We owe a great deal to Boniface, for without the Faith, Europe is simply a geographical expression, dotted with some valuable monuments of past glory, and even these relics are in proximate danger of being lost, torn down by the neo-pagans, or like Hagia Sophia, turned into mosque. In demographic terms, the future belongs to Islam, but one never knows the future – otherwise, it wouldn’t be the future. Boniface would not be much impressed by what has become of his Germany, and one wonders what ‘Donar oaks’ he would chop down in our modern era.
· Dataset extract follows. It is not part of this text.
are stable or nearly so in a larger supercell, of 128 atoms whose images lie 16.0 Å apart, and corrected them likewise. That changed their energies by −0.01 eV at +3, +0.04 eV at +2, +0.08 eV at +1 and +0.03 eV at 0. DD-RSH-CAM wasn't run in that cell, and its energies at those charges are given the same changes. Any other charge takes the change of the nearest one that was repeated.", "As the Fermi level rises through the gap, the defect's charge goes from +2 to +1, then 0, then −1. (+2/+1) lies 1.35 eV above the valence-band top and 1.73 eV below the conduction-band bottom. (+1/0) lies 2.15 eV above the valence-band top and 0.93 eV below the conduction-band bottom. (0/−1) lies 3.06 eV above the valence-band top and 0.02 eV below the conduction-band bottom.", "Counting from the valence-band top, the study from r²SCAN's energies, in HSE06's gap of 2.4 eV, has (+2/+1) at 1.26 eV; (+1/0) at 1.98 eV. That puts (+2/+1) 1.16 eV and (+1/0) 0.44 eV below HSE06's conduction-band bottom.", "At a charge of +2, with two unpaired electrons and 79% of the atoms' spin on one W, it has 4 Se at 2.43 Å, where Zn had 4 Se at 2.45 Å. At a charge of +1, with three unpaired electrons and 77% of the atoms' spin on one W, it has 4 Se at 2.48 Å, where Zn had 4 Se at 2.45 Å. At a charge of 0, with four unpaired electrons and 75% of the atoms' spin on one W, it has 4 Se at 2.51 to 2.54 Å, where Zn had 4 Se at 2.45 Å. At a charge of −1, with five unpaired electrons and 72% of the atoms' spin on one W, it has 4 Se at 2.51 to 2.61 Å, where Zn had 4 Se at 2.45 Å, and lies 0.3 Å off the site.", "The defect's own relaxation in DD-RSH-CAM gained 0.01 eV at +4, 0.01 eV at +3, 0.02 eV at +2, 0.01 eV at +1, 0.33 eV at 0, 0.76 eV at −1 and 1.25 eV at −2.", "At a charge of +2 the defect can capture an electron from the conduction-band bottom, which frees 1.73 eV. The atoms then move, by 4.2 amu^½ Å in mass-weighted distance, and give 0.40 eV to phonons, so the emission peaks at 1.33 eV. Of that relaxation, 0.08 eV is the correction for the cell's size, mostly for the ions' polarisation beyond it. The motion and its forces are only those within the cell. By the forces that set off that motion, the phonons' mean energy is 22 meV, and so the Huang–Rhys factor is 18. That makes the band 0.22 eV wide at half its height in the cold, and 0.35 eV at 300 K. The two states' parabolas cross 1.1 eV up, which is the classical barrier to capture without light. Any error in DD-RSH-CAM's gap passes into these energies. Stiff modes rule the phonons' mean energy, so the Huang–Rhys factor is a lower bound. This isn't the light of a transition within W's own d or f shells, which wasn't calculated. This hybrid's light, as it's calculated here, wasn't checked against measurement.", "Where W has a partly filled d or f shell, its levels are less sure, since its starting structures and spins come from semilocal functionals, and a hybrid too can misplace such a shell.", "The level (0/−1) lies so near the conduction-band bottom that the charge −1 may not be stable."]}, "run_times": ["HSE06 single point, with a search for lower states, in our DFT code (54 atoms): 17 s on one H100.", "HSE06 relaxation, with a search for lower states, in our DFT code (54 atoms): 15 s on one H200.", "HSE06 band edges of the host in our DFT code (2 atoms): 7 s on 16 vCPUs (AMD EPYC).", "HSE06 relaxation, with a search for lower states, in our DFT code, 10 runs (54 atoms): 236 to 3,761 s each on 8 vCPUs (AMD EPYC, Intel Xeon).", "DD-RSH-CAM single point, with a search for lower states, in our DFT code (54 atoms): 27 s on one H200.", "DD-RSH-CAM relaxation, with a search for lower states, in our DFT code (54 atoms): 15 s on one H200.", "DD-RSH-CAM band edges of the host in our DFT code (2 atoms): 10 s on 16 vCPUs (AMD EPYC).", "DD-RSH-CAM relaxation, with a search for lower states, in our DFT code, 12 runs (54 atoms): 271 to 4,177 s each on 8 vCPUs (AMD EPYC, Intel Xeon).", "HSE06 single point, with a search for lower states, in our DFT code (54 atoms): 594 s on 8 vCPUs (AMD EPYC).", "DD-RSH-CAM single point, with a search for lower states, in our DFT code (54 atoms): 988 s on 8 vCPUs (AMD EPYC).", "HSE06 single point of a reference in our DFT code, 2 runs (1 to 2 atoms): 14 to 24 s each on 8 vCPUs (AMD EPYC).", "r²SCAN single point, with a search for lower states, in our DFT code, 4 runs (54 atoms): 35 to 413 s each on 8 vCPUs (AMD EPYC).", "r²SCAN single point of a reference in our DFT code, 2 runs (1 to 2 atoms): 4 to 8 s each on 8 vCPUs (AMD EPYC, Intel Xeon)."]}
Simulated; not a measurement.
{"title": "Hydrogen abstraction by a radical, on α-cristobalite SiO₂(101) with 4.9 single silanols per nm²: first SiMe₂(NMe₂)₂ binds at O–H and loses NMe₂ as HNMe₂; and in this step the radical H takes a hydrogen from the grafted group's Me", "sort": "hydrogen abstraction by a radical", "process": "Steps of this sort occur in a plasma's half-cycle of atomic layer deposition. These molecules and this surface are one of many combinations that were calculated for comparison, and need not be a working process.", "equation": "O–SiMe₂(NMe₂)* + H → O–SiMe(NMe₂)(CH₂)* + H₂", "notation": "A star marks what is bound to the surface. The atoms before a grafted atom count the surface's hydrogens that its ligands have taken, and it may be bonded to more. Me is methyl and NMe₂ is dimethylamido.", "surface": "α-cristobalite SiO₂(101) with 4.9 single silanols per nm², carrying the product of O–H* + SiMe₂(NMe₂)₂ → O–SiMe₂(NMe₂)* + HNMe₂. Its Si atom is bonded to one O of the face's own", "molecules": ["SiMe₂(NMe₂)₂, bis(dimethylamino)dimethylsilane", "H, hydrogen atom"], "series": [{"series": "on α-cristobalite SiO₂(101) with 4.9 single silanols per nm²: first a precursor of Si binds at O–H and loses NMe₂ as HNMe₂; and in this step the radical H takes a hydrogen from the grafted group's Me", "what_changes": "the rest of the precursor", "here": "SiMe₂(NMe₂)₂"}, {"series": "on α-cristobalite SiO₂(101) with 4.9 single silanols per nm²: first SiMe₂(NMe₂)₂ binds at O–H and loses NMe₂ as HNMe₂; and in this step the radical H takes a hydrogen from the grafted group's L", "what_changes": "which ligand L reacts", "here": "Me"}, {"series": "on α-cristobalite SiO₂(101) with 4.9 single silanols per nm²: first SiMe₂(NMe₂)₂ binds at O–H and loses NMe₂ as HNMe₂; and in this step the radical R takes a hydrogen from the grafted group's Me", "what_changes": "the radical R", "here": "H"}], "method": {"slab": "The slab was cut from the bulk crystal, with two sheets of tetrahedra. Its lowest layers are held at the bulk's places, and their cut bonds are capped with H. Its top was annealed with the learned potential PET-MAD-S 1.6, and r²SCAN+rVV10 then chose among several forms. The cell has r²SCAN+rVV10's own lattice constants. For this record DFT relaxed all but the 40 held atoms of the slab's 129 (Si₃₃C₄H₂₇NO₆₄), in a periodic cell of 12.86 by 12.86 Å at 99° (1.63 nm²) that is 25 Å high.", "dft": "Plane-wave PAW DFT in our DFT code, with a cutoff of 540 eV (around which the plane waves fade out), the Γ point alone, Gaussian smearing of 0.01 eV and a dipole correction. Each gas is one molecule in a box, at the same cutoff. Structures were converged on r²SCAN+rVV10's own forces, to 0.03 eV/Å unless a doubt says otherwise, by our optimiser, in which a learned potential only chooses the next point. Each energy is then a single point with a search for lower electronic states, magnetic ones included. The values in HSE06-D3(BJ), rev-vdW-DF2, RPBE and ωB97M-V are such single points on r²SCAN+rVV10's structures, and not those methods' own minima or saddles. RPBE has no dispersion term, so can put a state that dispersion binds, as it does a large adsorbed molecule, far too high.", "search": "The radical was set down by rule at the 2 most open sites, and the path was sought in DFT from there, with no wider search. Each saddle has a negative curvature in DFT, and was followed down on both sides. Another path, or another reaction altogether, may exist.", "clusters": "A value “on a cluster” is the slab's in ωB97M-V, plus the named method's less ωB97M-V's on CH7Si, which is cut from each structure around the reacting atoms, with H on its 3 cut bonds. A gas is its own cluster. Those runs are our DFT code's, all-electron and scalar-relativistic, with the functionals in x2c-TZVPPall with added diffuse functions, and with no counterpoise correction. CCSD(T) is on restricted Hartree–Fock orbitals, with a frozen core and frozen natural orbitals, in x2c-TZVPPall, and MP2 adds the step to x2c-QZVPPall with diffuse functions, without extrapolating. Whatever the cluster leaves out, such as most of a molecule's binding by dispersion, stays the hybrid's. As a test of the cut, the change from r²SCAN+rVV10 to ωB97M-V in the barrier differs by 0.08 eV between cluster and slab, or 27% of that value.", "zero_point_terms": "They are harmonic, from the vibrations of 6 atoms at and around the reacting bonds, with all the others held.", "warnings": "The optimiser's points go through the program's interface for dynamics, which can warn of a trajectory's energy whenever the search jumps to an unrelated structure. A real change of electronic state at a given structure shows against its single point, and is then listed as a doubt."}, "known_errors": ["This sort of step hasn't been checked against measurements. Where 19 of our saddles' energies from the gas were set against experiments, mostly for small molecules on silicon and metals, r²SCAN+rVV10 was off by 0.38 eV on average (76% of their mean size), and too low in 18. On the same structures the error was 0.30 eV (59%) in rev-vdW-DF2, 0.28 eV (56%) in RPBE.", "On our structures, mostly of non-metals, VASP's single points repeated 133 of r²SCAN+rVV10's barriers to 0.008 eV on average (1% of their mean size), and 159 reaction energies to 0.012 eV (1%). A finer k-mesh moved such values by under 0.01 eV on average (under 1%), and by 0.17 eV at most.", "Energies are electronic ones, extrapolated to no smearing, with no zero-point, thermal or entropy terms and no spin–orbit coupling. They hold for this slab and coverage, and the slab's size wasn't varied for this case."], "reacting_bonds": {"site_and_mechanism": "from a CH₃ bonded to one Si", "bonds_to_form": ["H130–H118"], "bonds_to_break": ["C117–H118"]}, "outcome": "One saddle was found on the path.", "values": [{"quantity": "barrier", "definition": "The energy of the saddle less that of the path's start.", "eV": {"r²SCAN+rVV10": 0.3, "CCSD(T) on a cluster": 0.51, "HSE06-D3(BJ)": 0.42, "rev-vdW-DF2": 0.22, "RPBE": 0.22, "ωB97M-V": 0.49}, "agreement": "The slab's 4 methods with dispersion span 0.27 eV, or 90% of r²SCAN+rVV10's value.", "zero_point_term_to_add_eV": {"r²SCAN+rVV10": -0.09}}, {"quantity": "saddle's energy from the gas", "definition": "The energy of the saddle less that of the reactants apart. It's negative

And before we settle into our own complacence, we should recall that preserving the civilization and culture – all that Christ through His Catholic Church has been bequeathed us – is hard work, requiring that we ourselves read, pray, study, learn, and immerse ourselves in all that is true and good, and ensure our children have the same. Inertia and a laissez-faire complacence will only allow the school system, the state, the media, to re-paganize ourselves and our children, a whole generation bereft of the classics and the catechism. We neo-Catholics immersed in a vague, coddled, environmentalistic syncretism, would have left the pagan gods and their symbols still standing, the people wallowing in their misery and ignorance.
Without the courage and constancy of Boniface and all who came after him, we would still be mired in meaningless myths, sacrificing our children to false and bloodthirsty gods. Our own parliament here in Canada just overwhelmingly approved ‘sex selective’ abortion, as we continue to worship our own Moloch, and, like that rough beast of Yeats’, slouching towards…well, towards what?
But ’tis never too late to wield our metaphorical axes, and lay them to the root.